At Arnold’s public memorial service in Latrobe, Big Jack talked about flying through a West Texas windstorm, seat-belted and terrified, while the pilot, Arnold Palmer himself, was having a grand time. Of course he was. Arnold in the air. Close your eyes and see the grin.
It is only a coincidence that Arnold’s ball flight with the driver, in his persimmon-and-balata prime, closely resembled a jet fighter taking off from an aircraft carrier: low and fast, low and fast, then, whoosh, the sudden climb. They don’t fly “em like that anymore.
Nicklaus remembers the times when Arnold would fly from Latrobe to Columbus, solo in a single-engine prop, pick him up and head off somewhere to play an exhibition for quick and easy cash, $2,000 per man, something like that. The next day, they’d get back in the plane and do it again. Detroit. Tulsa. San Antone. A picture of manly do-it-yourself independence, isn’t it?

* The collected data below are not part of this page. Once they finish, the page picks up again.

Machine-learning estimates, not calculations

## Pm-3m ScPt3(111) on P4/mmm CuAu(001)
estimated r2SCAN+rVV10 results
work of separation (WoS): 3.6 J m⁻²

Machine-learning estimates, not calculations

Formula, Case, Functional, E_b (energy cost of separating the pair) for E_F = E_v + E_g/2 [eV]
m-hafnium dioxide, Ca_{Hf}-Coᵢ, ML-predicted HSE, 1.37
Surrogate-model predictions

zinc-blende silicon carbide, Se–Li complex (Se(Si)–Li(i)) by ML-estimated HSE06 -> binding energy E_b for Se(Si)^+1 + Li(i)^+1 + 2 e⁻ ⇌ (Se(Si)–Li(i))^0 (energy cost of separating the pair) 0.36 eV
alpha-Al2O3 (space group R-3c), Hf on Al's site next to Y on Al's site by ML-predicted HSE06 -> binding energy E_b for Hf(Al)^0 + Y(Al)^0 ⇌ (Hf(Al)–Y(Al))^0 (energy cost of separating the pair) 0.5 eV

These calculated values have been blurred a little, so none is exact.

Turning to CdS0.8125Se0.1875/MgSe on InP(001), the approximate HSE06+SOC conduction band step from CdS0.8125Se0.1875 to MgSe amounts to about 1.41 eV.
If you need the conduction band step from Ge0.96875Sn0.03125 to Zn0.9375Mg0.0625Se for the Ge1−xSnx (x = 0.03125)/ZnxMg1−xSe (x = 0.9375) heterojunction, coherently strained to (110)-oriented GaAs (remark: this method failed a lab check: barrier for electrons), approximate HSE06+SOC gives about 0.1 eV.
We report the approximate HSE06+SOC conduction band step from AlAs0.125P0.875 to Al0.6875Ga0.3125P for AlAs0.125P0.875/Al0.6875Ga0.3125P on GaP(110) as about 0.23 eV.
We consider Al0.75Ga0.25N/Al0.4375Ga0.5625N on Al0.4375Ga0.5625N(0001), for which the approximate HSE06+SOC conduction band step from Al0.75Ga0.25N to Al0.4375Ga0.5625N is -0.38 eV.
With approximate HSE06+SOC, the conduction band step from In0.375Al0.625N to Al0.875Ga0.125N for the InxAl1−xN (x = 0.375)/AlxGa1−xN (x = 0.875) heterojunction, coherently strained to (0001)-oriented GaN is 1.7 eV.
Checked the approximate HSE06+SOC conduction band step from In0.4375Ga0.5625As to In0.5625Al0.4375As0.875Sb0.125 for the InxGa1−xAs (x = 0.4375)/In0.5625Al0.4375As0.875Sb0.125 heterojunction, coherently strained to (110)-oriented InP and got about 0.36 eV.
The approximate HSE06+SOC conduction band step from InAs to AlAs0.375Sb0.625 for the InAs/AlAs1−xSbx (x = 0.625) heterojunction, coherently strained to (001)-oriented GaSb is 1.21 eV.
With approximate HSE06+SOC, the conduction band step from InAs to Al0.125Ga0.875Sb for the InAs/AlxGa1−xSb (x = 0.125) heterojunction, coherently strained to (001)-oriented GaSb is 0.9 eV.
Within the approximate HSE06+SOC approximation, the conduction band step from InP to In0.8125Ga0.1875As0.4375P0.5625 for the InP/In0.8125Ga0.1875As0.4375P0.5625 heterojunction, coherently strained to (001)-oriented InP takes the value about 0.1 eV.
Density functional theory with approximate HSE06+SOC puts the conduction band step from Hg0.1875Mg0.8125Se0.1875Te0.8125 to CdTe for the Hg0.1875Mg0.8125Se0.1875Te0.8125/CdTe heterojunction, coherently strained to (001)-oriented CdTe at about -0.1 eV.
Within approximate HSE06+SOC, the conduction band step from ZnTe to CdSe for ZnTe/CdSe on ZnTe(001) comes to -1.29 eV.
According to approximate HSE06+SOC, the conduction band step from InAs0.6875P0.3125 to InP for the InAs1−xPx (x = 0.3125)/InP heterojunction, coherently strained to (001)-oriented InP equals about 0.4 eV.
In this work, the conduction band step from Al0.4375Ga0.5625N to In0.125Al0.375Ga0.5N for the AlxGa1−xN (x = 0.4375)/In0.125Al0.375Ga0.5N heterojunction, coherently strained to (0001)-oriented GaN at the approximate HSE06+SOC level is -0.61 eV.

It was the 1960s. The world had gone mad—assassinations, war (Cold and otherwise), rioting. But up in the clouds were our two golfing heroes, partners and rivals and friends, Brylcreem in their hair, their golf bags on the back seat, flying all around this vast and beautiful country, so rich with opportunity, the gray ribbons of the Eisenhower Interstate Highway System below them. They logged hundreds of miles together on courses all over the world, but that number is dwarfed by the air miles they shared.